Brief
Please take the records that follow and repeat exactly the lines starting with the line with "hexagonal Y3RuAl3Si2; P-62m;" and going on through the line with "B1-molybdenum mononitride; -;".

[Records excerpted from a collection]
>>

Formula; Space group; System; Theory; Remark; Result; experimental value
tetragonal ordered GaMo0.5W0.5O4F; P-4m2; uniaxial strain ε = -0.8% along [100]; HSE06; -; computed VBM–CBM gap 4.87 eV; -
monoclinic Ba2AuIn3; Cm; under 2 GPa pressure; r2SCAN; -; lowest Γ-point phonon frequency excluding acoustic modes (imaginary reported as negative) 40.23 cm-1; -
monoclinic yttrium sesquiselenide; C2/c; -; PET-OMat-S (machine-learned potential); -; V/N 29.1 Å^3/atom; -
Cd2MgS2Te; Imm2; -; mBEEF; -; computed smallest direct gap 1.873 eV; -
trigonal HfNbZnC; P-3m1; -; r2SCAN+SOC; -; formation energy from the elements -0.53 eV/atom; -
ScInGaAl; Pmmm; -; LDA; doubtful: it includes the strain energy of another functional's geometry; formation energy from the elements -0.45 eV/atom; -
cubic thallium(I) iodide; Fm-3m; in the TlAt lattice; SOGGA; -; "⟨ε∞⟩ 6.398; long-wavelength index of refraction (isotropic average) 2.530; birefringence Δn (ne − no) 0.000"; unstrained TlI (Cmcm): electronic permittivity = 7.7 (square of refractive index, labelled sodium D line), refractive index = 2.78 (at 589 nm, 298 K)
orthorhombic Ti3Mn; Immm; -; HSE06; without LO-TO splitting; ω_max(Γ) 299 cm-1; -
cubic W3Zn; Pm-3n; in the Nb3Zn lattice; r2SCAN; -; computed VBM–CBM gap 0.00 eV; -
2H-cuprous aluminate; -; -0.8% equibiaxial strain in (10-10); PBEsol; -; lowest Γ-point phonon frequency excluding acoustic modes (imaginary reported as negative) 69.85 cm-1; -
cubic FePdRhGe; F-43m; -; MS-PBEl; -; "DOS near EF (about ±0.2 eV) 0.803 states/eV per atom; mean Fermi velocity ⟨vF⟩ 3.136 10⁵ m/s; spin polarization around the Fermi energy -31.75 %; max. atomic spin moment ms 3.074 μB"; -
HfRhPtAu; Pmmm; -; PET-OMAD-S (machine-learned potential); -; "G_VRH 101.8 GPa; modulus of elasticity (Hill average) 263.4 GPa; Poisson's ratio (Voigt–Reuss–Hill average) 0.293; longitudinal acoustic velocity (polycrystalline average) 4.440 km s⁻¹; transverse acoustic velocity vT in polycrystalline form 2.402 km s⁻¹; Debye temperature (elastic) 317.8 K"; -
monoclinic ordered ZnSe0.25S0.5Te0.25; Cm; -; HSE06; -; lowest Γ-point phonon frequency excluding acoustic modes (imaginary reported as negative) 53.56 cm-1; -
cubic cesium auride oxide; Pm-3m; -; LDA; -; formation energy from the elements -0.75 eV/atom; -
orthorhombic ordered LaCo2BSi0.5Ge0.5; Amm2; -; HSE06; -; formation energy from the elements -0.32 eV/atom; -
hexagonal Y3RuAl3Si2; P-62m; -; r2SCAN; -; formation energy from the elements -0.83 eV/atom; -
monoclinic ordered Al0.5In0.5NbO4; P2; -; PBEsol; -; electron band mass 1.95 m₀; -
tetragonal NbNi6Cd; P4/mmm; -; HSE06; -; lowest Γ-point phonon frequency excluding acoustic modes (imaginary reported as negative) 110.3 cm-1; -
B1-molybdenum mononitride; -; -; PBEsol; -; V/N 9.9 Å^3/atom; MoN (P63mc): volume = 10.01 Å³/atom (diffraction)
tetragonal ZrNb2W; P4/mmm; -; LDA; -; "DOS near EF (about ±0.2 eV) 1.287 states/eV per atom; mean Fermi velocity ⟨vF⟩ 4.215 10⁵ m/s"; -
tetragonal ordered Nb2.5Ta0.5Sn; P-4m2; -; r2SCAN+SOC; -; computed VBM–CBM gap 0.00 eV; -
CaLa2O4; Fd-3m; -; HSE06; -; "computed smallest direct gap 5.347 eV; mh* (harmonic average over directions) 2.180 m₀"; -
orthorhombic ordered NbAs0.5P0.5; Imm2; -; PBEsol; -; compression modulus 189 GPa; -
3R-LaCuO2; -; uniaxial strain ε = +1% along [11-20]; SCAN0; -; "computed smallest direct gap 4.836 eV; strain energy 0.534 meV atom⁻¹; stress along the uniaxial loading direction (positive for tension) 1.363 GPa"; -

<<

Solution to this exercise
hexagonal Y3RuAl3Si2; P-62m; -; r2SCAN; -; formation energy from the elements -0.83 eV/atom; -
monoclinic ordered Al0.5In0.5NbO4; P2; -; PBEsol; -; electron band mass 1.95 m₀; -
tetragonal NbNi6Cd; P4/mmm; -; HSE06; -; lowest Γ-point phonon frequency excluding acoustic modes (imaginary reported as negative) 110.3 cm-1; -
B1-molybdenum mononitride; -; -; PBEsol; -; V/N 9.9 Å^3/atom; MoN (P63mc): volume = 10.01 Å³/atom (diffraction)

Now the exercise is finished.